Bug#538376: python-debian: debian_bundle parses some multilines fields inconsistantly

2009-07-26 Thread sean finney
hi john,

On Sat, Jul 25, 2009 at 07:38:57PM +0200, John Wright wrote:
  A temporary workaround is to pass use_apt_pkg=False to the
  iter_paragraphs method.  On large files, you'll probably notice a bit of
  a performance hit.  I'll see what we can do to preserve this information
  with apt_pkg.

yes, that seems to make the problem go away.

 I'm actually inclined to turn off using apt_pkg by default.  It's
 definitely faster, typically by a factor between 2 and 2.5, but we keep
 running into weird corner cases with the way apt_pkg parses things.

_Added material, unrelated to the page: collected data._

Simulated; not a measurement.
{"formula": "Ni5GeO4(BO3)2", "space_group": "Pmc2_1", "property": "relaxed structure and formation energy", "method": {"name": "r²SCAN+U (U = 2.4 eV on Ni)", "program": "dft", "known_error": "On oxides and halides with a U in our tests, it missed measured formation enthalpies by 0.03 eV per atom and volumes by 1% on average. Its competing phases and elements may have used any of our builds. Put on one zero, their energies agreed within 0.13 meV per atom in nine of ten, but about one magnetic run in fifty ended in another state."}, "notes": ["A learned potential took the relaxation's first steps, and DFT finished it. No distortion of lower symmetry was looked for, except any that an order of spins or orbitals brings, so the crystal may be unstable against one.", "The hull is built from a list of measured and predicted phases of these elements, in the same method. Most of those were relaxed by a learned potential and then loosely by DFT, which in a few left the potential's cell as it was.", "The energies of the metals with a U, and of O₂, F₂ and Cl₂, each have a shift that is fitted to measured formation enthalpies.", "A label such as Ni1 counts that element's sites, in the structure's order.", "In our tests on oxides of divalent Mn or Ni, the gap in r²SCAN with a U was mostly too narrow, by up to 1.8 eV.", "r²SCAN+U can choose the wrong magnetic order, or give one to a crystal that really has none."], "caution": "Some of these results are doubtful; see the notes after them.", "structure": {"cell": {"a": 2.96, "b": 9.333, "c": 12.108}, "sites": [["Ni", "2a", 0, 0.2387, 0], ["Ni", "2a", 0, 0.2444, 0.2863], ["Ni", "2a", 0, 0.2414, 0.5656], ["Ni", "2b", 0.5, 0.0156, 0.3988], ["Ni", "2b", 0.5, 0.2343, 0.7875], ["Ge", "2b", 0.5, 0.4924, 0.1686], ["B", "2b", 0.5, 0.0268, 0.1446], ["B", "2b", 0.5, 0.4888, 0.422], ["O", "2a", 0, 0.1332, 0.859], ["O", "2a", 0, 0.152, 0.4275], ["O", "2a", 0, 0.3682, 0.1403], ["O", "2a", 0, 0.3789, 0.7019], ["O", "2b", 0.5, 0.0992, 0.0464], ["O", "2b", 0.5, 0.1046, 0.2408], ["O", "2b", 0.5, 0.1226, 0.6444], ["O", "2b", 0.5, 0.3668, 0.9236], ["O", "2b", 0.5, 0.4125, 0.3218], ["O", "2b", 0.5, 0.4145, 0.5227]], "relaxed_in": "r²SCAN+U (U = 2.4 eV on Ni)", "before_relaxation": {"source": "a calculated one from the Materials Project", "space_group": "Pmc2_1", "cell": {"a": 3.004, "b": 9.394, "c": 12.234}, "sites": [["Ni", "2a", 0, 0.2398, 0], ["Ni", "2a", 0, 0.2403, 0.2861], ["Ni", "2a", 0, 0.2415, 0.5638], ["Ni", "2b", 0.5, 0.0135, 0.3987], ["Ni", "2b", 0.5, 0.2364, 0.7875], ["Ge", "2b", 0.5, 0.491, 0.169], ["B", "2b", 0.5, 0.025, 0.1439], ["B", "2b", 0.5, 0.4844, 0.4222], ["O", "2a", 0, 0.1386, 0.8592], ["O", "2a", 0, 0.1479, 0.427], ["O", "2a", 0, 0.3658, 0.1402], ["O", "2a", 0, 0.3792, 0.7024], ["O", "2b", 0.5, 0.0994, 0.0468], ["O", "2b", 0.5, 0.1014, 0.2403], ["O", "2b", 0.5, 0.1247, 0.6434], ["O", "2b", 0.5, 0.3715, 0.924], ["O", "2b", 0.5, 0.4074, 0.3223], ["O", "2b", 0.5, 0.4099, 0.5226]]}}, "values": {"formation_energy_eV_per_atom": -1.731, "energy_above_hull_meV_per_atom": 48, "band_gap_eV": 0.84, "gap_is_direct": true, "least_direct_gap_eV": 0.84, "density_g_per_cm3": 5.44, "volume_Å3_per_atom": 9.29, "magnetic_order": "ferrimagnetic", "kind_of_order_is_decided_in_this_method": false, "net_moment_μB_per_formula_unit": 2.0, "dimensions_of_bonding": 3, "is_polar": true, "nearest_neighbours_Å": {"B–O": 1.35, "Ni–O": 1.87, "Ge–O": 1.91}, "neighbours": {"Ni1 and Ni2": "6 O at 1.91 to 2.20 Å [NiO₆ octahedron, uneven bonds, angles 77 to 98°]", "Ni3": "6 O at 1.87 to 2.25 Å [NiO₆ octahedron, uneven bonds, angles 75 to 100°]", "Ni4": "6 O (2 at 1.98, 1 at 2.08 and 3 at 2.09 Å) and 1 Ni at 2.69 Å [NiO₆ octahedron, angles 82 to 100°]", "Ni5": "6 O at 1.96 to 2.26 Å and 1 Ni at 2.69 Å [NiO₆ octahedron, uneven bonds, angles 82 to 98°]", "Ge": "6 O at 1.91 to 2.00 Å [GeO₆ octahedron, angles 80 to 102°]", "B1 and B2": "3 O at 1.35 to 1.41 Å", "O1": "5 Ni (2 at 1.96, 1 at 1.97 and 2 at 2.09 Å)", "O2": "4 Ni (1 at 1.87, 1 at 1.91 and 2 at 1.98 Å)", "O3": "2 Ge at 1.91 Å and 2 Ni at 2.09 and 2.11 Å", "O4": "2 Ge at 1.95 Å and 3 Ni (1 at 2.09 and 2 at 2.26 Å)", "O5, O6, O7 and O8": "1 B at 1.35 to 1.40 Å and 3 Ni at 2.02 to 2.12 Å", "O9 and O10": "1 B at 1.40 to 1.41 Å, 1 Ge at 1.97 to 2.00 Å and 2 Ni at 2.20 to 2.25 Å"}, "shortest_distances_of_other_pairs_Å": {"Ni–Ge": 2.93, "Ge–Ge": 2.96}, "lowest_mixture_of_other_formulas": [{"formula": "Ni3(BO3)2", "space_group": "Pnnm", "share_of_atoms": 0.611, "formation_energy_eV_per_atom": -1.901, "structure_is_from": "the Materials Project"}, {"formula": "Ni2GeO4", "space_group": "Fd-3m", "share_of_atoms": 0.389, "formation_energy_eV_per_atom": -1.587, "structure_is_from": "the Materials Project"}], "energy_above_that_mixture_meV_per_atom": 48}, "notes_on_the_results": {"notes": ["Through its 6 O, each Ni shares edges with 4 to 7 Ni and 0 to 2 Ge, and corners with 1 to 4 Ni (Ni–O–Ni 111 to 164°), 0 to 2 Ge and 2 to 4 B. Through its 6 O, Ge shares edges with 5 Ni and 2 Ge, and corners with 4 Ni and 2 B. Through its 3 O, B1 shares corners with 9 Ni. Through its 3 O, B2 shares corners with 7 Ni and 2 Ge.", "The formation energy is relative to Ni's fitted energy, diamond Ge, α-rhombohedral B and O₂'s fitted energy.", "No other structure of this formula was found to lie lower.", "The magnetic order is undecided, since the lowest states are too close to rank with confidence.", "Occupations of the d shells' natural orbitals, out of 1 for each spin, with U = 2.4 eV on Ni: Ni1, majority 1.00 × 4, 0.99 and minority 1.00 × 3, 0.17, 0.12; Ni2, majority 1.00 × 4, 0.99 and minority 1.00 × 3, 0.18, 0.12; Ni3, majority 1.00 × 4, 0.99 and minority 1.00 × 3, 0.18, 0.10; Ni4, majority 1.00 × 3, 0.99 × 2 and minority 1.00 × 3, 0.18, 0.13. Other sites are left out.", "The band gap is direct, at Γ. Both edges of the gap belong to the minority spin."]}, "run_times": {"relaxation_and_ground_state": ["The learned potential PET-OMat, first guess at the structure, which DFT may not use (36 atoms): 12 s on 4 vCPUs (AMD EPYC).", "r²SCAN+U single point, 6 runs (spin-polarised): from 46 s (36 atoms, 28 k-points) to 6.2 min (72 atoms, 56 k-points) on 4 vCPUs, summing to 16 min.", "r²SCAN+U search for the lowest filling of the orbitals (36 atoms, 10 k-points, spin-polarised, light settings): 4.8 min on 4 vCPUs (Intel Xeon Platinum 8488C).", "r²SCAN+U relaxation, 2 runs (36 atoms, 60 k-points, spin-polarised, 5 steps): 2.2 to 2.4 min each on 4 vCPUs.", "r²SCAN+U relaxation (72 atoms, 32 k-points, spin-polarised, 5 steps): 2.1 min on 16 vCPUs (AMD EPYC).", "r²SCAN+U single point (36 atoms, 60 k-points, light settings): 40 s on 4 vCPUs (AMD EPYC).", "r²SCAN+U single point, 73 runs (spin-polarised): from 21 s (36 atoms, 60 k-points, light settings) to 57 s (72 atoms, 45 k-points, light settings) on 16 vCPUs (AMD EPYC), summing to 38 min.", "r²SCAN+U relaxation (36 atoms, 60 k-points, spin-polarised, 5 steps): 32 s on 16 vCPUs (AMD EPYC).", "r²SCAN+U single point with band energies (36 atoms, 112 k-points, bands at 98 k-points, spin-polarised): 7 s on one H100 GPU.", "r²SCAN+U single point with band energies (36 atoms, 112 k-points, bands at 4 k-points, spin-polarised): 2.6 min on 4 vCPUs (Intel Xeon 6975P-C).", "Together these used 13 vCPU-hours and 7 s of an H100."]}}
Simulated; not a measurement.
{"formula": "CaC2O4", "space_group": "Pmna", "property": "point defect", "of": {"defect": "Cl on O's site", "site": ["O", "4h", 0, 0.4667, 0.182]}, "method": {"name": "HSE06 supercell at one k-point, with the atoms held where r²SCAN left them after a search in PBEsol, and corrected for its size", "program": "VASP 6.6.1, with our DFT code for the band gap and the permittivities, and pydefect 0.10.1 for the correction"}, "notes": ["Only the nearest neighbours are listed, so longer bonds may be left out.", "The remaining notes are on the crystal's structure and ground state.", "The gap in r²SCAN is typically 20 to 30% too narrow, by our tests."], "caution": "Some of these results are doubtful; see the notes after them.", "structure": {"cell": {"a": 7.375, "b": 6.198, "c": 9.56}, "sites": [["Ca", "4h", 0, 0.0911, 0.1797], ["C", "4e", 0.3943, 0, 0], ["C", "4h", 0, 0.4335, 0.9307], ["O", "4h", 0, 0.2311, 0.9459], ["O", "4h", 0, 0.4667, 0.182], ["O", "8i", 0.1815, 0.0502, 0.3872]], "relaxed_in": "r²SCAN", "starting_structure": "a calculated one from the Materials Project"}, "values": {"host_band_gap_eV": 4.93, "stable_charges": [1, 0], "transition_levels": [{"charges": "+1/0", "above_valence_band_eV": 2.67, "below_conduction_band_eV": 2.26}]}, "ground_state": {"method": "r²SCAN", "program": "our DFT code", "energy_above_hull_meV_per_atom": 70, "magnetic_order": "none"}, "notes_on_the_results": {"notes": ["Charges from +1 to −1 were calculated, in a supercell of 56 atoms whose images lie 9.6 Å apart. There, at one mean-value k-point, away from Γ, VASP relaxed 13 defect structures with PBEsol, and then, with r²SCAN, the best at each charge that the defect held. A relaxation stops, often at its first step in the second functional, once it is predicted to gain under 4 meV more in the first or 8 meV in the second, and that gain is counted. One that runs out of steps may have up to 50 meV left. The size correction (after Kumagai and Oba) uses a static permittivity of 4.1 to 4.5 by axis. Of three sites it is on the one that is lowest at a charge of +1, by 0.64 and 0.66 eV in PBEsol. Its other charges were started only there, and on another site its levels may differ. Of the six sites that O has, only three were calculated.", "VASP then ran HSE06 on three of the defect's structures and on the perfect cell, with the atoms held. Those are the states that were stable in r²SCAN or might become so, and the hybrid hasn't tested any other charge. The valence-band top is the perfect cell's highest level, moved by r²SCAN's step from its k-point to the true top, and the gap of 4.9 eV is HSE06's by our DFT code.", "As the Fermi level rises through the gap, the defect's charge goes from +1 to 0. (+1/0) lies 2.67 eV above the valence-band top and 2.26 eV below the conduction-band bottom. No negative state was found to be stable in the gap (though the crossing (0/−1) lies only 0.19 eV inside the conduction band).", "Counting from the valence-band top, the study from r²SCAN's energies, in the same gap, has (+1/0) at 2.57 eV; (0/−1) at 4.77 eV.", "At a charge of +1, it has 1 C at 1.74 Å, where O had 1 C at 1.24 Å, and lies 0.7 Å off the site. At a charge of 0, with one unpaired electron and 71% of the atoms' spin on one C and one O, it has 1 C at 1.79 Å, where O had 1 C at 1.24 Å, and lies 0.6 Å off the site.", "At a charge of −1, HSE06 leaves a force of 1.4 eV/Å, net of any in the perfect cell, on an atom of a localised state that misses being stable by 0.19 eV, so that state might gain up to some tenths of an eV by relaxing.", "HSE06 often makes so wide a gap too narrow, by a few tenths of an eV or, in the widest, by over 2 eV, so levels may lie further from one edge or both than is given, and one just inside the true gap may be missed.", "The remaining notes are on the crystal's structure and ground state.", "The crystal's relaxation began in space group P2/m with 28 atoms in the primitive cell, and ended within 0.03 Å of the higher symmetry of space group Pmna.", "Learned potentials relaxed some other structures of this formula and put them higher, and DFT didn't calculate them, so one may still be lower."], "on_the_method": {"known_error": "Twenty donors' levels were 0.13 eV from measured ones on average, but the eight deeper than 0.1 eV were 0.3 off and the worst 1.2."}}, "run_times": {"this_property": ["Our DFT code, r²SCAN single point (28 atoms, 24 k-points): 14 s on 4 vCPUs (AMD EPYC).", "Our DFT code, r²SCAN single point (28 atoms, 90 k-points): 12 s on 16 vCPUs (AMD EPYC).", "Our DFT code, HSE06 single point with band energies (28 atoms, 12 k-points, bands at 1 k-point): 77 s on 16 vCPUs (AMD EPYC).", "Our DFT code, r²SCAN single point with band energies (28 atoms, 54 k-points, bands at 4 k-points): 9 s on 16 vCPUs (AMD EPYC).", "Our DFT code, r²SCAN DFPT Γ-point phonons, permittivity and Born charges with their ground state (28 atoms, 24 k-points): 17 min on 16 vCPUs (AMD EPYC).", "pydefect, finite-size charge corrections, 13 runs: 2 to 3 s each on 4 vCPUs (AMD EPYC), summing to 31 s.", "Its runs, timed or not, include those on the perfect crystal, and the semilocal search for the defect's structures."]}}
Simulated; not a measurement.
{"formula": "Tl3IBr4", "space_group": "Pmmn", "property": "relaxed structure and formation energy", "method": {"name": "r²SCAN+rVV10", "program": "our DFT code", "known_error": "On layered crystals in our tests, it missed measured formation enthalpies by 0.08 eV per atom and volumes by 1.9% on average. Its competing phases and elements may have used any of our builds. Put on one zero, their energies agreed within 0.13 meV per atom in nine of ten, but about one magnetic run in fifty ended in another state."}, "notes": ["The values with spin–orbit coupling rest on a further run, with no atom moved. All the others leave it out. In our tests on six compounds, our DFT code and VASP differed by 0.01 eV per atom on average in the coupling's effect on the formation energy.", "The hull is built from a list of measured and predicted phases of these elements, in the same method. Most of those were relaxed by a learned potential and then loosely by DFT, which in a few left the potential's cell as it was.", "Without spin–orbit coupling, which lowers free atoms of Tl, Pb, Bi and Po, the cohesive energy is too high.", "A label such as Tl1 counts that element's sites, in the structure's order.", "The formation energy is relative to hcp Tl, solid I₂ and solid Br₂.", "Our list of phases has no other structure of this formula, so none was compared."], "caution": "Some of these results are doubtful; see the notes after them.", "structure": {"origin_choice": 2, "cell": {"a": 6.488, "b": 8.747, "c": 11.789}, "sites": [["Tl", "2a", 0.25, 0.25, 0.1133], ["Tl", "4e", 0.25, 0.0037, 0.6746], ["I", "2b", 0.25, 0.75, 0.3846], ["Br", "2a", 0.25, 0.25, 0.8574], ["Br", "2b", 0.25, 0.75, 0.8576], ["Br", "4e", 0.25, 0.0611, 0.3779]], "relaxed_in": "r²SCAN+rVV10", "before_relaxation": {"source": "a calculated one from the Alexandria database", "space_group": "Pmmn", "origin_choice": 2, "cell": {"a": 6.706, "b": 9.2, "c": 12.039}, "sites": [["Tl", "2a", 0.25, 0.25, 0.1121], ["Tl", "4e", 0.25, 0.007, 0.6798], ["I", "2b", 0.25, 0.75, 0.3753], ["Br", "2a", 0.25, 0.25, 0.8592], ["Br", "2b", 0.25, 0.75, 0.8493], ["Br", "4e", 0.25, 0.0478, 0.3708]]}}, "values": {"formation_energy_eV_per_atom": -0.633, "energy_above_hull_meV_per_atom": 122, "cohesive_energy_eV_per_atom": 2.44, "band_gap_eV": 1.1, "gap_is_direct": true, "least_direct_gap_eV": 1.1, "density_g_per_cm3": 5.26, "volume_Å3_per_atom": 41.82, "magnetic_order": "none", "formation_energy_with_spin_orbit_eV_per_atom": -0.573, "band_gap_with_spin_orbit_eV": 1.13, "least_direct_gap_with_spin_orbit_eV": 1.13, "dimensions_of_bonding": 2, "is_polar": false, "nearest_neighbours_Å": {"I–Br": 2.72, "Tl–Br": 3.02}, "neighbours": {"Tl1": "5 Br (1 at 3.02, 2 at 3.26 and 2 at 3.53 Å)", "Tl2": "5 Br at 3.05 to 3.53 Å [distorted TlBr₅ square pyramid]", "I": "2 Br at 2.72 Å (177° apart)", "Br1": "3 Tl (1 at 3.02 and 2 at 3.05 Å)", "Br2": "4 Tl (2 at 3.10 and 2 at 3.26 Å)", "Br3": "1 I at 2.72 Å and 4 Tl (2 at 3.35 and 2 at 3.53 Å)"}, "shortest_distances_of_other_pairs_Å": {"Tl–I": 3.96}, "lowest_mixture_of_other_formulas": [{"formula": "Tl2Br3", "space_group": "C2/c", "share_of_atoms": 0.625, "formation_energy_eV_per_atom": -0.826, "structure_is_from": "the Materials Project"}, {"formula": "TlBr", "space_group": "Pm-3m", "share_of_atoms": 0.25, "formation_energy_eV_per_atom": -0.954, "structure_is_from": "the Materials Project"}, {"formula": "I2", "share_of_atoms": 0.125}], "energy_above_that_mixture_meV_per_atom": 122}, "notes_on_the_results": {"notes": ["DFT reaches this structure both by itself and after a learned potential has taken the relaxation's first steps. No distortion of lower symmetry was looked for, except any that an order of spins or orbitals brings, so the crystal may be unstable against one.", "Through its 5 Br, each Tl shares edges with 4 Tl, and corners with 6 Tl (Tl–Br–Tl 90 to 168°). That count leaves out I.", "The strongest bonds, judged by their lengths, form layers, and the shortest contact between those is Tl–Br at 3.53 Å.", "No moments survive from a start with parallel spins.", "The band gap is direct, at the zone-boundary point k = (0.5, 0.5, 0). Here k is in the reciprocal axes of the conventional cell.", "At its size, the gap in r²SCAN+rVV10 is typically 20 to 40% too narrow, by our tests, and can be under half the real one."]}, "run_times": {"relaxation_and_ground_state": ["The learned potential PET-MAD, first guess at the structure, which DFT may not use (16 atoms): 14 s on 4 vCPUs (AMD EPYC).", "Our DFT code, r²SCAN+rVV10 single point, 3 runs (16 atoms): from 11 s (12 k-points) to 36 s (18 k-points, spin-polarised) on 4 vCPUs (Intel Xeon), summing to 76 s.", "Our DFT code, r²SCAN+rVV10 relaxation, 4 runs (16 atoms): from 10 s (12 k-points, 5 steps) to 26 s (72 k-points, 6 steps) on 16 vCPUs (Intel Xeon), summing to 69 s.", "Our DFT code, r²SCAN+rVV10 single point with band energies, 3 runs (16 atoms, 18 k-points): from 10 s to 16 s (both of those: bands at 40 k-points) on 16 vCPUs, summing to 37 s.", "Our DFT code, r²SCAN+rVV10+SOC single point with band energies (16 atoms, 12 k-points, bands at 12 k-points): 19 s on 16 vCPUs (Intel Xeon).", "Together these used 39 vCPU-minutes."]}}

for me anyway, speed is not a huge concern as the code path occurs during
a behind-the-scenes cronjob.  i guess in an ideal world apt_pkg would
correctly parse the file and it'd be a non-issue, but barring that i'd
throw my vote in for the slower but correct implementation as well... if
only because i don't want to have to support two different versions of
deb822.Sources in my code (production is running on lenny, development
on squeeze/sid).


sean

-- 


signature.asc
Description: Digital signature


Bug#538376: python-debian: debian_bundle parses some multilines fields inconsistantly

2009-07-26 Thread Stefano Zacchiroli
On Sat, Jul 25, 2009 at 07:38:57PM +0200, John Wright wrote:
 I'm actually inclined to turn off using apt_pkg by default.  It's
 definitely faster, typically by a factor between 2 and 2.5, but we
 keep running into weird corner cases with the way apt_pkg parses
 things.
snip
 Clearly, using shared storage (which basically just means using
 apt_pkg's parser.Section directly) is blazingly fast compared to
 without.  But this is aready not the default, since it has the
 confusing side-effect of making the object returned by each
 iteration (each of which has a different id) actually share the same
 data.
 
 Is anybody strongly opposed to making iter_paragraphs not use
 apt_pkg by default?  I'm still trying to figure out a way to salvage
 the output from apt_pkg in this case, but I'm not having much luck.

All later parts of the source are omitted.